» **THE TASK**: Return every line of the data below that includes the string "geometry".
* * * * * * *
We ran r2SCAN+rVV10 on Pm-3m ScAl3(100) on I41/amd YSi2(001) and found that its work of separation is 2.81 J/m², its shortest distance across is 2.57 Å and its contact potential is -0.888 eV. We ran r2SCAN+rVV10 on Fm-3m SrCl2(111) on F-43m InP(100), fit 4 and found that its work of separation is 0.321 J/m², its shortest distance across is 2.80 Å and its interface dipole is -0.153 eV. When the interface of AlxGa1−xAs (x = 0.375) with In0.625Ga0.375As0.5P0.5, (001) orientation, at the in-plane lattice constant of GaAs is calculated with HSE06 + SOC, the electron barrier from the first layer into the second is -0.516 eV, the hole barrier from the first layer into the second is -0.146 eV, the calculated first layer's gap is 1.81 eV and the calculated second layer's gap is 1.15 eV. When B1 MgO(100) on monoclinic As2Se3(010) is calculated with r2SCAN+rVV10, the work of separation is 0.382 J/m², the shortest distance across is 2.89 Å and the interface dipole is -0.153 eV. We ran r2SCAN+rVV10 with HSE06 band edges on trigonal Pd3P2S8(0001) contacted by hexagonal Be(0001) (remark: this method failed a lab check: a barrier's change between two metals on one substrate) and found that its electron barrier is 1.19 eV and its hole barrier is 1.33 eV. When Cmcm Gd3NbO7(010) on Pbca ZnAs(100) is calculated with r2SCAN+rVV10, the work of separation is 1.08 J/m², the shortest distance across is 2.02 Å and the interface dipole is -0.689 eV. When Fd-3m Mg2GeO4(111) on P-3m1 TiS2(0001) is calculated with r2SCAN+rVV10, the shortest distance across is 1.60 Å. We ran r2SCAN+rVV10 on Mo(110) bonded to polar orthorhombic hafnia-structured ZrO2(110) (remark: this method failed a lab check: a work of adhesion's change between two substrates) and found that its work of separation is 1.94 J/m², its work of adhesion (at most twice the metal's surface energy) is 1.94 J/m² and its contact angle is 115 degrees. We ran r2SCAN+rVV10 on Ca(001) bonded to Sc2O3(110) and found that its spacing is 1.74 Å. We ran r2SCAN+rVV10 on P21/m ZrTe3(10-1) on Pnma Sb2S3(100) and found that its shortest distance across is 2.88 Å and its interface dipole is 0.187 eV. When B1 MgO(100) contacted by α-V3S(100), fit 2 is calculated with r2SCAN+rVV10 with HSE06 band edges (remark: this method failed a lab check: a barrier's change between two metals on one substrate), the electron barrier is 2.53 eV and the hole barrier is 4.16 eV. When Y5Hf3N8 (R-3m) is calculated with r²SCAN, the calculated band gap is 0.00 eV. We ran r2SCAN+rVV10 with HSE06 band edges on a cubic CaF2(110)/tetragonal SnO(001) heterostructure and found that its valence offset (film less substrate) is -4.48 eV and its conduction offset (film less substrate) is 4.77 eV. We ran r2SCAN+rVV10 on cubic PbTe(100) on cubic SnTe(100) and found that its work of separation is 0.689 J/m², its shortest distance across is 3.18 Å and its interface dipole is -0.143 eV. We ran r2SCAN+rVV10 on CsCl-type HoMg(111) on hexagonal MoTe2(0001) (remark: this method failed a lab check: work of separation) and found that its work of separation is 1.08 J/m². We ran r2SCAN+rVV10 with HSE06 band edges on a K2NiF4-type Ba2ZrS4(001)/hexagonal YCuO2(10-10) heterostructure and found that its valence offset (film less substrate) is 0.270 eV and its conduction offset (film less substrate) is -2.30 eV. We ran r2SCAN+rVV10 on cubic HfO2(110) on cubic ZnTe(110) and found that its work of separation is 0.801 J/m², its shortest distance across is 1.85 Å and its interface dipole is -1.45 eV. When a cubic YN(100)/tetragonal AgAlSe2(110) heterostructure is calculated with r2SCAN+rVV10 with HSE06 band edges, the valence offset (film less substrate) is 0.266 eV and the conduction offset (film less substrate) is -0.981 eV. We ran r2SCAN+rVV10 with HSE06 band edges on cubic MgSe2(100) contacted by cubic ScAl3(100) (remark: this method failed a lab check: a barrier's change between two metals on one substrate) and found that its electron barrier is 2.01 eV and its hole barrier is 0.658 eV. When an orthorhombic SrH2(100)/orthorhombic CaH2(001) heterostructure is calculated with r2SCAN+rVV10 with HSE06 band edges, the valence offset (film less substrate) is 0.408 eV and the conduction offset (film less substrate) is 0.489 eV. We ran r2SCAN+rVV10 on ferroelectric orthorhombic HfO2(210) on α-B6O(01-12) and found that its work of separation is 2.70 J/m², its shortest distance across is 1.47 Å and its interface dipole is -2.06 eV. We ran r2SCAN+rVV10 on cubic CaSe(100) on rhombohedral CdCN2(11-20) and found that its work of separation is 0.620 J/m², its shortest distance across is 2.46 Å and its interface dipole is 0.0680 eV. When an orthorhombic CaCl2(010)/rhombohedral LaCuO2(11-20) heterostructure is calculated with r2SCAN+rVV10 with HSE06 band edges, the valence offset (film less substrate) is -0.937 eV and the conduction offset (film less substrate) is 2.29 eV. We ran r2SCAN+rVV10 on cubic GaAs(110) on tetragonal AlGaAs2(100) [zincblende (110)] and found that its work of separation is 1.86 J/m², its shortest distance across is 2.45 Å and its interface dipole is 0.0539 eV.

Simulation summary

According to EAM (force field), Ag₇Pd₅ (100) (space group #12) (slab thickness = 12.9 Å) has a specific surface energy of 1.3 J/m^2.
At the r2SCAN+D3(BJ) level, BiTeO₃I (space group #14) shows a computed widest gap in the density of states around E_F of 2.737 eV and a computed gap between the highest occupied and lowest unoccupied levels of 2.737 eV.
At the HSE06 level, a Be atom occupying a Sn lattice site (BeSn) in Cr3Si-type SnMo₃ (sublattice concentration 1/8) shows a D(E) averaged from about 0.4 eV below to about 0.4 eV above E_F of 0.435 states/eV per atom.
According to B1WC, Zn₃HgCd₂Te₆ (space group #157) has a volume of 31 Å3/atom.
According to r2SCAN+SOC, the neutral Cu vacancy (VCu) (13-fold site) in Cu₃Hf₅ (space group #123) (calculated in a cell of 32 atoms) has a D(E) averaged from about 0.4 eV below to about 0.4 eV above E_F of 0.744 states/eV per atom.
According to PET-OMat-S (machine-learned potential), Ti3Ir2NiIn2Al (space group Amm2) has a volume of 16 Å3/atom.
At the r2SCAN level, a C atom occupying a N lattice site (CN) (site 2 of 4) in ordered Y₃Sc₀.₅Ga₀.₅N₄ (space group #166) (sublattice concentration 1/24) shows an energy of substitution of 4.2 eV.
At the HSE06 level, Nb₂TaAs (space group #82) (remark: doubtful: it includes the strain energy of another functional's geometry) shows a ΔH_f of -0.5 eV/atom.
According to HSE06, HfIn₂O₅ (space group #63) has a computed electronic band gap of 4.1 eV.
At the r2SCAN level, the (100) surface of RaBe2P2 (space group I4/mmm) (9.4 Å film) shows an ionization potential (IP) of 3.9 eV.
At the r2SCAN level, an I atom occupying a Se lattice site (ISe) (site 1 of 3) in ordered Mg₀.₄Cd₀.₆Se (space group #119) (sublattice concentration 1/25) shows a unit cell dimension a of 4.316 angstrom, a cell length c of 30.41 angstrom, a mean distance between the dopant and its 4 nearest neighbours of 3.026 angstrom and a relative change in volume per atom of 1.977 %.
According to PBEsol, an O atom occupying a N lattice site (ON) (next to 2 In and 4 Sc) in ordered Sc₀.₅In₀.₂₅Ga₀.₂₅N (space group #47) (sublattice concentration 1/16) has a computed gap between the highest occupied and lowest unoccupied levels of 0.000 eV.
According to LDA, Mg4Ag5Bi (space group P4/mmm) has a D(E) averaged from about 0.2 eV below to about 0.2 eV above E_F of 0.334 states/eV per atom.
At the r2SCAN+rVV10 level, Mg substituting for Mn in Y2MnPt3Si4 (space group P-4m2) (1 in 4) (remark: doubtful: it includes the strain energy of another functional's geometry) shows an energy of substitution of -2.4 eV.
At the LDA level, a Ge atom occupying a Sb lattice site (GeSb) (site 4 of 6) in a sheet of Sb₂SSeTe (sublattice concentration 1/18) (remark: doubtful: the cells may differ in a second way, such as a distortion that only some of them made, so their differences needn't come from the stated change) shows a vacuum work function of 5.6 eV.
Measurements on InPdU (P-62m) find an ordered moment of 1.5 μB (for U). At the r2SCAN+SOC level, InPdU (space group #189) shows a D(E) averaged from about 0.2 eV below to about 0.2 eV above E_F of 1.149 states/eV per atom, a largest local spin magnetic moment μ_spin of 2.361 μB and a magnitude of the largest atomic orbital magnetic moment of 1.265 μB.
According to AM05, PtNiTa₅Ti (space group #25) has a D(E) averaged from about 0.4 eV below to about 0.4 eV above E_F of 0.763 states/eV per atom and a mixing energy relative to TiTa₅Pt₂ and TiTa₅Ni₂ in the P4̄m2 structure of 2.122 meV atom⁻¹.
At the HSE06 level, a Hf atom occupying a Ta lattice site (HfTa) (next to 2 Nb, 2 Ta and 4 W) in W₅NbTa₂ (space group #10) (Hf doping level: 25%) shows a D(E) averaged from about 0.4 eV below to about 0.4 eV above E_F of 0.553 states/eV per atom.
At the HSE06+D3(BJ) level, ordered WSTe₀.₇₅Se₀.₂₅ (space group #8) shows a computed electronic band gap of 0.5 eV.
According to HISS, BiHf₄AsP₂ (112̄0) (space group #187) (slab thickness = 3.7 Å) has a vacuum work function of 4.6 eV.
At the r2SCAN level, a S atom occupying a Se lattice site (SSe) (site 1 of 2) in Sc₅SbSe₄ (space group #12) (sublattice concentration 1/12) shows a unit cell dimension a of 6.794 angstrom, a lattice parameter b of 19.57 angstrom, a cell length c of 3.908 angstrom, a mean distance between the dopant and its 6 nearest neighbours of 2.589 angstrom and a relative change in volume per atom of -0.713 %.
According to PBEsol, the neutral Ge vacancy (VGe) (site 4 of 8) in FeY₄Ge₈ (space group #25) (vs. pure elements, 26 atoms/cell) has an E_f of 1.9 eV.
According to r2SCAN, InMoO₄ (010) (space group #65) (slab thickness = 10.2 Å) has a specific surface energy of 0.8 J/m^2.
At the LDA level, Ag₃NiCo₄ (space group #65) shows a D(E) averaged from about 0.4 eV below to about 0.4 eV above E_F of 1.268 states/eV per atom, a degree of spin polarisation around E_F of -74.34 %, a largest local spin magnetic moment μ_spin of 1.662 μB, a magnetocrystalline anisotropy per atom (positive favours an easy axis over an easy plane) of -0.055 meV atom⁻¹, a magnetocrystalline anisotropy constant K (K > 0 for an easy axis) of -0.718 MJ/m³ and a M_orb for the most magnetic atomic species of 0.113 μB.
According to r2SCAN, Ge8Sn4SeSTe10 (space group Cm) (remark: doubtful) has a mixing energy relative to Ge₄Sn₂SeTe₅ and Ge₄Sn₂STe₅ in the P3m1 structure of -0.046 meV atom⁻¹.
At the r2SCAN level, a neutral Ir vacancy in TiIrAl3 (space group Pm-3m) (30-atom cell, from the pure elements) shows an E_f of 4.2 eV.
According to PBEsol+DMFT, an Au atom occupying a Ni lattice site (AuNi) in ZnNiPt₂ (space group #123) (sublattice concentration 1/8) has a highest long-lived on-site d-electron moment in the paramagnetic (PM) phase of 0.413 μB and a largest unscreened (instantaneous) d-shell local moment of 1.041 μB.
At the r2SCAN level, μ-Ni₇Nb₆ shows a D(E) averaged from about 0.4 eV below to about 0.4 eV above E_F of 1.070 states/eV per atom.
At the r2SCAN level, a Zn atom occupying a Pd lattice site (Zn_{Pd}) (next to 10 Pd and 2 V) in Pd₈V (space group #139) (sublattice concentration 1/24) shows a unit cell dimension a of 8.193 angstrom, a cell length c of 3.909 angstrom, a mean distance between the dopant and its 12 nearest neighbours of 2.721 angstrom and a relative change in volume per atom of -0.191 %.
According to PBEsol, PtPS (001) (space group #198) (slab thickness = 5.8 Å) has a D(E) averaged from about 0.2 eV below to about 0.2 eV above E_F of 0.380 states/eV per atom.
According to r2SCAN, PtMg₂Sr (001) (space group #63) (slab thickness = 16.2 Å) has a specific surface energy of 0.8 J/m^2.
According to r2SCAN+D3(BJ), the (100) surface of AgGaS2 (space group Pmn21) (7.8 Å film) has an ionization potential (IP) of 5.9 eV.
* * * * * * *
» **RESULT OF THE TASK**:
At the HSE06 level, Nb₂TaAs (space group #82) (remark: doubtful: it includes the strain energy of another functional's geometry) shows a ΔH_f of -0.5 eV/atom.
At the r2SCAN+rVV10 level, Mg substituting for Mn in Y2MnPt3Si4 (space group P-4m2) (1 in 4) (remark: doubtful: it includes the strain energy of another functional's geometry) shows an energy of substitution of -2.4 eV.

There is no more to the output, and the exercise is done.